→ Aim of the task:
The listing below is the input. Say how many of its lines contain "r²SCAN", giving the number alone.

BEGIN

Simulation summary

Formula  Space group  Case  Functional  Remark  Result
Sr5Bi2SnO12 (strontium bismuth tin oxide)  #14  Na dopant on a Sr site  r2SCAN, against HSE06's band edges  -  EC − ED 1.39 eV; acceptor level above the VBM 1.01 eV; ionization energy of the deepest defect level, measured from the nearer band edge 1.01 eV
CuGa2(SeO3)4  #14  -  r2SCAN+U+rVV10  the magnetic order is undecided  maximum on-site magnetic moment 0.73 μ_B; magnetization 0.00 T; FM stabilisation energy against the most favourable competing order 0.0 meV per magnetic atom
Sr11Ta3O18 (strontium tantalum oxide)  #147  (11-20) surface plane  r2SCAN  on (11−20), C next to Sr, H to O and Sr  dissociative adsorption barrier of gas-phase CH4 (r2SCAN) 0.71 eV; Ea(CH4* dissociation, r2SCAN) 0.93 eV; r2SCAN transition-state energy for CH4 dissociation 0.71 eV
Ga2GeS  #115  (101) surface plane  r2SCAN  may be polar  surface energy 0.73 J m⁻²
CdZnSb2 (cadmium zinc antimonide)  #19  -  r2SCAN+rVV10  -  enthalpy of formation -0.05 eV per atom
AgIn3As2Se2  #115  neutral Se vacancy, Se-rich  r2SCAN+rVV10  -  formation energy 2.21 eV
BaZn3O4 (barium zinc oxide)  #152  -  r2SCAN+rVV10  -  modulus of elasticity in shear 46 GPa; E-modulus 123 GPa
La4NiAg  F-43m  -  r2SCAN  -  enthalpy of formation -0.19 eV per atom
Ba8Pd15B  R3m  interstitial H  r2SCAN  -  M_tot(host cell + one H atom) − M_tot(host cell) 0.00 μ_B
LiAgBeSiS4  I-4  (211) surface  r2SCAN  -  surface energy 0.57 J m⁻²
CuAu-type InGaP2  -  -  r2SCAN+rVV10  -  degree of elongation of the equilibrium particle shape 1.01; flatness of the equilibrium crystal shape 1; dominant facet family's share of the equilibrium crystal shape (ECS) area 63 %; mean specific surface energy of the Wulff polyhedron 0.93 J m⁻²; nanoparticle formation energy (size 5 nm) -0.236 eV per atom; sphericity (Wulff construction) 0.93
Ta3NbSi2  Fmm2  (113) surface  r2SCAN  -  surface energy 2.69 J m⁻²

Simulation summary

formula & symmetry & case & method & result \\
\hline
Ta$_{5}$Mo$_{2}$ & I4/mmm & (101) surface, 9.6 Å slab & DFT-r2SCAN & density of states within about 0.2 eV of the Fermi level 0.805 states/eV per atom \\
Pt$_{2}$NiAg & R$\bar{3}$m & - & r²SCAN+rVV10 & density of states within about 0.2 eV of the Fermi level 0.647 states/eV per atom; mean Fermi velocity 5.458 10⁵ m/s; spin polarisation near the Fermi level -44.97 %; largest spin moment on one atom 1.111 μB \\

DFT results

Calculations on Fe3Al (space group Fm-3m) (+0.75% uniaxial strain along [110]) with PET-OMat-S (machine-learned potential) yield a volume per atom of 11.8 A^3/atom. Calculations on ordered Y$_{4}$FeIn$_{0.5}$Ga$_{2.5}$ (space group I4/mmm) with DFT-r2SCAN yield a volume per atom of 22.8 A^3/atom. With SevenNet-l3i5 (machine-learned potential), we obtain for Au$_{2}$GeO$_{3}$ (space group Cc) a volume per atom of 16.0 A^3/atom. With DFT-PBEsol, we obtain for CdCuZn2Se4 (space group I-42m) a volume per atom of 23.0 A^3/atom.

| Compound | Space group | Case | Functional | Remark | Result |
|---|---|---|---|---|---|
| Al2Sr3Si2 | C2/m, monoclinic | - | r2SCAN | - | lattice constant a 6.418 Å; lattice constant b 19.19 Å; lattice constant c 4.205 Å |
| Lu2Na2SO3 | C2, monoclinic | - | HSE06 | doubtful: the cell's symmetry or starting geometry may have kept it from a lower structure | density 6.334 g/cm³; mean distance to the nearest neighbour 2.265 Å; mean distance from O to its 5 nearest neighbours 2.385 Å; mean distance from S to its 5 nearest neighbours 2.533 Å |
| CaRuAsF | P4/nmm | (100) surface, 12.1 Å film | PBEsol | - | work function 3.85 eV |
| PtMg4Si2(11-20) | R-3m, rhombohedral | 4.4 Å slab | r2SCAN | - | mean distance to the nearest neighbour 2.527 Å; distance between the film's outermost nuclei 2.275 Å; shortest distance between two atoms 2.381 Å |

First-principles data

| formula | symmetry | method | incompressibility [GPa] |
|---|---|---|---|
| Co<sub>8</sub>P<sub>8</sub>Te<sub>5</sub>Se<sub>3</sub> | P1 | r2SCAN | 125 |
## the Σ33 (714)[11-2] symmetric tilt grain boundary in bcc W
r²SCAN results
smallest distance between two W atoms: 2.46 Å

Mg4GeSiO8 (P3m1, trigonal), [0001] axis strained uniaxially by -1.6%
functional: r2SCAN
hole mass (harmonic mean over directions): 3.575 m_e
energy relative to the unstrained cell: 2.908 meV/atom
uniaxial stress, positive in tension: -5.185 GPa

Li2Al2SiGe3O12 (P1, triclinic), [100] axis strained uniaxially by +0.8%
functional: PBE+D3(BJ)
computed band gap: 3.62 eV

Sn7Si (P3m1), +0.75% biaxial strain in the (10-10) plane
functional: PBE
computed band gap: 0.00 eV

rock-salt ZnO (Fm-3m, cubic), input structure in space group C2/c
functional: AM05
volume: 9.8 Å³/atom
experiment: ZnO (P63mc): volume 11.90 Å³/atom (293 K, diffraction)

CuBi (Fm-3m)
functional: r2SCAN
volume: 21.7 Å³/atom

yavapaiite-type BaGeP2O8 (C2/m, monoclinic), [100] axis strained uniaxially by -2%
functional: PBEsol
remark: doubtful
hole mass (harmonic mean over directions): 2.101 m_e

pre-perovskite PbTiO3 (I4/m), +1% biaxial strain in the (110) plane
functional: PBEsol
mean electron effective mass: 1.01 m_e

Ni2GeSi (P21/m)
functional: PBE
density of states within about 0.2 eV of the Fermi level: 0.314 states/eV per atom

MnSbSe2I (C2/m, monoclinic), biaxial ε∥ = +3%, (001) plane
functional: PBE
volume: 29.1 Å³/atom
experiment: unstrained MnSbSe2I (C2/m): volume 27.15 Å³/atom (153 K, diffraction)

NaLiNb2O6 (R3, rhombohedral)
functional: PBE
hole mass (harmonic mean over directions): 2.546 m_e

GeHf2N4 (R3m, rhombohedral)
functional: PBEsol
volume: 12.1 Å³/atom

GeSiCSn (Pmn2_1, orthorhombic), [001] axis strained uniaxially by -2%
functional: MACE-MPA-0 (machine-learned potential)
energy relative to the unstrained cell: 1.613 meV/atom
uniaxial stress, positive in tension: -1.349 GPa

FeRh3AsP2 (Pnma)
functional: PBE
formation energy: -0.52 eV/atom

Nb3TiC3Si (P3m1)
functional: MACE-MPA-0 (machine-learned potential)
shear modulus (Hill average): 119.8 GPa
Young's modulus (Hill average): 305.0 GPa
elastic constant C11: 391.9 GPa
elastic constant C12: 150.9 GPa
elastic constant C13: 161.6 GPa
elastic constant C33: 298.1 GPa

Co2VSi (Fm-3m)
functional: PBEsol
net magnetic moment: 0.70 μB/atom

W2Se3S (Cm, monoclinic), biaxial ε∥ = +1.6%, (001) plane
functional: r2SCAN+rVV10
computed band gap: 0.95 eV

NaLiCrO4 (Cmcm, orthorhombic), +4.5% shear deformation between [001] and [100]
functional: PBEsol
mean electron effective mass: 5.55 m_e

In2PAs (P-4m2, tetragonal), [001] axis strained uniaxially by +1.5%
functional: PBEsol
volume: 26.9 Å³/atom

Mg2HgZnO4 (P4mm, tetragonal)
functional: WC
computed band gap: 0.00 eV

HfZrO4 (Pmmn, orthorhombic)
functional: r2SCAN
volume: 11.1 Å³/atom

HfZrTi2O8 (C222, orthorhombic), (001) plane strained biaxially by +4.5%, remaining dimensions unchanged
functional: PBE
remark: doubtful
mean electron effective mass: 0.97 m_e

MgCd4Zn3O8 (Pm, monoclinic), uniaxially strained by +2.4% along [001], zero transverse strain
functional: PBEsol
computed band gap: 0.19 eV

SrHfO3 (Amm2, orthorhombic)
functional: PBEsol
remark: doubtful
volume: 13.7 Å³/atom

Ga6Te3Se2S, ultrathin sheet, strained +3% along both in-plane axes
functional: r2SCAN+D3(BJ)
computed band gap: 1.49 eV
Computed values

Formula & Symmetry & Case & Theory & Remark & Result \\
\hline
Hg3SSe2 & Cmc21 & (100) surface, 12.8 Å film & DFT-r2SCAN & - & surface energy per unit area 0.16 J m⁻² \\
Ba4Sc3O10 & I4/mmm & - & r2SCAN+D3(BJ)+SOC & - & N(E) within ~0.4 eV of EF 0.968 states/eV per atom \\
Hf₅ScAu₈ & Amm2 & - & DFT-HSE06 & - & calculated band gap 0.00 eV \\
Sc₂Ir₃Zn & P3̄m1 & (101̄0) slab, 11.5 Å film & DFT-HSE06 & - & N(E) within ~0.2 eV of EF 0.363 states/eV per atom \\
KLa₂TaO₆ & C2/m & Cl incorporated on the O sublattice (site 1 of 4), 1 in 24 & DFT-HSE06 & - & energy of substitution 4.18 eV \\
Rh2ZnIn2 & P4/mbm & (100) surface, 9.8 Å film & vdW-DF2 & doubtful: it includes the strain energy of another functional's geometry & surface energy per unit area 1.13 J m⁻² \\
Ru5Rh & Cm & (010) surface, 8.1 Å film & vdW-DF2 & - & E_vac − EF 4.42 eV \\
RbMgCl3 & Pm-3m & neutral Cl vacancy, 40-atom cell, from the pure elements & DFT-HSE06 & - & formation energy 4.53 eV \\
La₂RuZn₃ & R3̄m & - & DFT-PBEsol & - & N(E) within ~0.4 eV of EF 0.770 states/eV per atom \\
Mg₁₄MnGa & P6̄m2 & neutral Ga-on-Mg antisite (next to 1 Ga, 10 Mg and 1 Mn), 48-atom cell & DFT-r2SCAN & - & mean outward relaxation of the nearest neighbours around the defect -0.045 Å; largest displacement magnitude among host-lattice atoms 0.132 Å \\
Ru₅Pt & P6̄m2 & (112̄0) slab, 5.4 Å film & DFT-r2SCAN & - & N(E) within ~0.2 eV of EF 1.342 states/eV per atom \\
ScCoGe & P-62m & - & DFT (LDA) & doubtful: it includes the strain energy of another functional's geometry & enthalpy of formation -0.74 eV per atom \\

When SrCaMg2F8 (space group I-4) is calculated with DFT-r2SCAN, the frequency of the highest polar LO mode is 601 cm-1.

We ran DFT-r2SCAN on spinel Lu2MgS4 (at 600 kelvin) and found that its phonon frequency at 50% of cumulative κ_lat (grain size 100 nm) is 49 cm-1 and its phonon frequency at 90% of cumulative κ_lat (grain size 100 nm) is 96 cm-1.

END

→ Result for this task:
2